I can only share one life learning:

Criticism stings. It stings me too, even today, albeit less than before.

The criticism that stings the most is the advice you actually need to hear.

The “criticism” that’s just mean? That isn’t actionable? That’s truly unfair? That annoys, but in the end we brush it off.

No, it’s the painful criticism that’s right that stings the most.

  • That yes, we have to sell even harder.
  • That yes, if we don’t make changes, we may run out of money.
  • That yes, our churn rate is too high or our NRR too low.
  • That yes, maybe we’re not as competitive as we used to be.

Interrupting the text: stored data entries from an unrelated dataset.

Calculated properties

GaO3Y (#221), in the LaGaO3 lattice | HSE06 | mean distance to the nearest neighbour: 2.097 Å | mean distance from the Y site to its 12 nearest neighbours: 2.739 Å
CuZn5 (#65) | PBEsol | reflectance at 589 nm: 84.91 % | refractive index at 589 nm: 1.352 | extinction coefficient at 589 nm: 5.505 | refractive index at 193 nm: 0.426 | extinction coefficient at 193 nm: 1.943
CNb2Ta (#65) | PET-OMat-S (machine-learned potential) | volume: 15 Å³/atom
PbZnS2 (P4/mmm), on the lattice of PbZnSe2 | r2SCAN | computed band gap: 0.0 eV
Al4Co3Rh (#123) | r2SCAN | density of states within about 0.2 eV of the Fermi level: 0.434 states/eV per atom
CrIn2Ir2NiTi2 (#115) | PET-OMat-S (machine-learned potential) | elastic constant C44: 80.81 GPa | Poisson's ratio (Hill average): 0.368 | longitudinal speed of sound in a polycrystal: 4.022 km/s | transverse speed of sound in a polycrystal: 1.837 km/s | elastic Debye temperature: 246.6 K
CaB2F8 (P-3m1) | r2SCAN+rVV10 | electron effective mass: 0.90 m_e
CuRu4Ta3 (#47), ε_[001] = +2%, uniaxial | PBEsol | volume: 15 Å³/atom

I needed a good arse kicking a few times as a founder. Not every week or every month, but a few times especially when I was feeling a bit sorry for myself.

Talking to my top mentors was actually often not that fun during those tougher times.

Some of the best tough advice I got as a founder:

  • You’ll fail if you don’t get out of the office and go meet customers
  • You have to work even harder than you are already working
  • We’re canceling our contract (the largest you have) because your product doesn’t work like you promised

And some examples of tough advice I’ve given, that founders have … bristled when they’ve heard:

  • You are going to run out of money if you don’t make changes
  • You’re not being honest enough about the competition
  • That VP isn’t going to cut it, and they’re burning all your cash — and time
  • Your CXO isn’t seasoned enough to do the job you’re asking them to do
  • Your CXO is nice, but that’s not what you need.  You need to execute.
  • Your metrics aren’t really accurate

Perhaps I should sugarcoat that sort of advice better.  Probably.

Unlike a soft boss, or a VC that wants to be seen as founder-friendly, my top mentors were really tough in their advice when I was struggling.  Really tough.

In fact, I can still remember the sting today.

But they were right. Unfair criticism is annoying. But the criticism you really need to hear?

It stings. When it truly stings, try not to take it personally. And go do something about it.